The corresponding integration formula follows immediately.

## Derivatives and integrals involving general exponential functions

Let $a>0.$ Then,

$\frac{d}{dx}{a}^{x}={a}^{x}\text{ln}\phantom{\rule{0.2em}{0ex}}a$

and

$\int {a}^{x}dx=\frac{1}{\text{ln}\phantom{\rule{0.2em}{0ex}}a}{a}^{x}+C.$

If $a\ne 1,$ then the function ${a}^{x}$ is one-to-one and has a well-defined inverse. Its inverse is denoted by ${\text{log}}_{a}x.$ Then,

$y={\text{log}}_{a}x\phantom{\rule{0.2em}{0ex}}\text{if and only if}\phantom{\rule{0.2em}{0ex}}x={a}^{y}.$

Note that general logarithm functions can be written in terms of the natural logarithm.
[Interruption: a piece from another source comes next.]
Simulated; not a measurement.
{"formula": "NaTlCuBr3", "space_group": "P2_1/m", "property": "effective masses", "method": {"name": "r²SCAN+rVV10 without spin–orbit coupling or phonons, as the bare bands' conductivity masses, averaged over each edge's carriers at 300 K", "program": "The DFT code and BoltzTraP2 26.3.1", "known_error": "We have no test on bands as narrow as its holes', whose masses depend strongly on the functional, and whose real carriers often hop as small polarons, while in our tests the electrons' masses of 12 semiconductors were 8% off HSE06's."}, "notes": ["A carrier's mass is the harmonic mean over directions.", "The distance to the next band is the least at one k-point, among the states within 0.1 eV of the edge.", "Spin–orbit coupling on its heavy atoms can change the masses markedly.", "Values are capped at 50 mₑ. A heavier mass is only rough, and the interpolation's noise can make it far too light.", "Coordinates of k are in the reciprocal axes of the conventional cell.", "The remaining notes are on the crystal's structure and ground state.", "r²SCAN binds monovalent Cu in halides too weakly against divalent Cu and the metal, by 0.3 to 0.5 eV for each Cu atom in our tests against measurement. So it makes the real CuCl, CuBr and CuI unstable, and halides with less Cu too stable.", "r²SCAN+rVV10 puts Cu's and Ag's filled d levels too high, so such a compound's gap is typically 1 to 2 eV too narrow, and can close.", "With spin–orbit coupling a gap in r²SCAN+rVV10 is usually too narrow, so it needn't be nearer the real one than the gap without."], "structure": {"cell": {"a": 9.098, "b": 4.113, "c": 9.268, "beta": 104.55}, "sites": [["Na", "2e", 0.1587, 0.25, 0.1399], ["Tl", "2e", 0.6952, 0.25, 0.2243], ["Cu", "2e", 0.5643, 0.25, 0.58], ["Br", "2e", 0.0506, 0.25, 0.8196], ["Br", "2e", 0.291, 0.25, 0.4694], ["Br", "2e", 0.6095, 0.25, 0.8547]], "relaxed_in": "r²SCAN+rVV10", "starting_structure": "a calculated one from the Alexandria database"}, "values": {"electron_mass_mₑ": 0.58, "electron_masses_by_direction_mₑ": {"along b": 0.42, "at 3° from the normal to the ab plane": 0.45, "at 3° from a": 1.7}, "electron_density_of_states_mass_mₑ": 0.65, "effective_density_of_conduction_states_at_300_K_per_cm3": 1.3e+19, "conduction_bottom_at": "zone-boundary point k = (0.5, 0, −0.5)", "distance_to_the_next_conduction_band_eV": 0.55, "hole_mass_mₑ": 6.5, "hole_masses_by_direction_mₑ": {"along b": 2.2, "along c": "over 50", "normal to the bc plane": "over 50"}, "hole_density_of_states_mass_mₑ": 9.7, "effective_density_of_valence_states_at_300_K_per_cm3": 7.6e+20, "valence_top_at": "zone-boundary point k = (0.5, 0, −0.5)", "distance_to_the_next_valence_band_eV": 0.1}, "ground_state": {"method": "r²SCAN+rVV10", "program": "dft", "energy_above_hull_meV_per_atom": 33, "magnetic_order": "none"}, "notes_on_the_results": {"notes": ["Holes, whose edge lies at the zone-boundary point k = (0.5, 0, −0.5): 2.24 mₑ along b, 93 along c and 2600 normal to the bc plane, with a harmonic mean of 6.54. Their density-of-states mass, with all bands and valleys, is 9.70 mₑ. At the edge's own wavevector, the next band lies 0.14 eV lower. Among the states within 0.1 eV of the edge, that vertical distance falls to about 0.10 eV."]}, "run_times": {"this_property": ["r²SCAN+rVV10 single point with band energies, 5 runs (12 atoms, 30 k-points): from 4 s (bands at 48 k-points) to 47 s (bands at 239 k-points) on 16 vCPUs, summing to 1.9 min.", "r²SCAN+rVV10 single point with band energies, 2 runs (12 atoms, 30 k-points): 9 s (bands at 1 k-point) and 27 s (bands at 22 k-points) on 4 vCPUs (Intel Xeon).", "BoltzTraP2, band interpolation and Boltzmann transport (12 atoms, 5 bands, 505 irreducible k-points): 18 s on 4 vCPUs (AMD EPYC).", "Together these used 33 vCPU-minutes."]}}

Let $y={\text{log}}_{a}x.$ Then, $x={a}^{y}.$ Taking the natural logarithm of both sides of this second equation, we get

$\begin{array}{ccc}\hfill \text{ln}\phantom{\rule{0.2em}{0ex}}x& =\hfill & \text{ln}\left({a}^{y}\right)\hfill \\ \hfill \text{ln}\phantom{\rule{0.2em}{0ex}}x& =\hfill & y\phantom{\rule{0.2em}{0ex}}\text{ln}\phantom{\rule{0.2em}{0ex}}a\hfill \\ \hfill y& =\hfill & \frac{\text{ln}\phantom{\rule{0.2em}{0ex}}x}{\text{ln}\phantom{\rule{0.2em}{0ex}}a}\hfill \\ \hfill {\text{log}}_{\phantom{\rule{0.2em}{0ex}}}x& =\hfill & \frac{\text{ln}\phantom{\rule{0.2em}{0ex}}x}{\text{ln}\phantom{\rule{0.2em}{0ex}}a}.\hfill \end{array}$

Thus, we see that all logarithmic functions are constant multiples of one another. Next, we use this formula to find a differentiation formula for a logarithm with base $a.$ Again, let $y={\text{log}}_{a}x.$ Then,

$\begin{array}{cc}\hfill \frac{dy}{dx}& =\frac{d}{dx}\left({\text{log}}_{a}x\right)\hfill \\ & =\frac{d}{dx}\left(\frac{\text{ln}\phantom{\rule{0.2em}{0ex}}x}{\text{ln}\phantom{\rule{0.2em}{0ex}}a}\right)\hfill \\ & =\left(\frac{1}{\text{ln}\phantom{\rule{0.2em}{0ex}}a}\right)\frac{d}{dx}\left(\text{ln}\phantom{\rule{0.2em}{0ex}}x\right)\hfill \\ & =\frac{1}{\text{ln}\phantom{\rule{0.2em}{0ex}}a}·\frac{1}{x}\hfill \\ & =\frac{1}{x\phantom{\rule{0.2em}{0ex}}\text{ln}\phantom{\rule{0.2em}{0ex}}a}.\hfill \end{array}$

## Derivatives of general logarithm functions

Let $a>0.$ Then,

$\frac{d}{dx}{\text{log}}_{a}x=\frac{1}{x\phantom{\rule{0.2em}{0ex}}\text{ln}\phantom{\rule{0.2em}{0ex}}a}.$

## Calculating derivatives of general exponential and logarithm functions

Evaluate the following derivatives:

1. $\frac{d}{dt}\left({4}^{t}·{2}^{{t}^{2}}\right)$
2. $\frac{d}{dx}{\text{log}}_{8}\left(7{x}^{2}+4\right)$

We need to apply the chain rule as necessary.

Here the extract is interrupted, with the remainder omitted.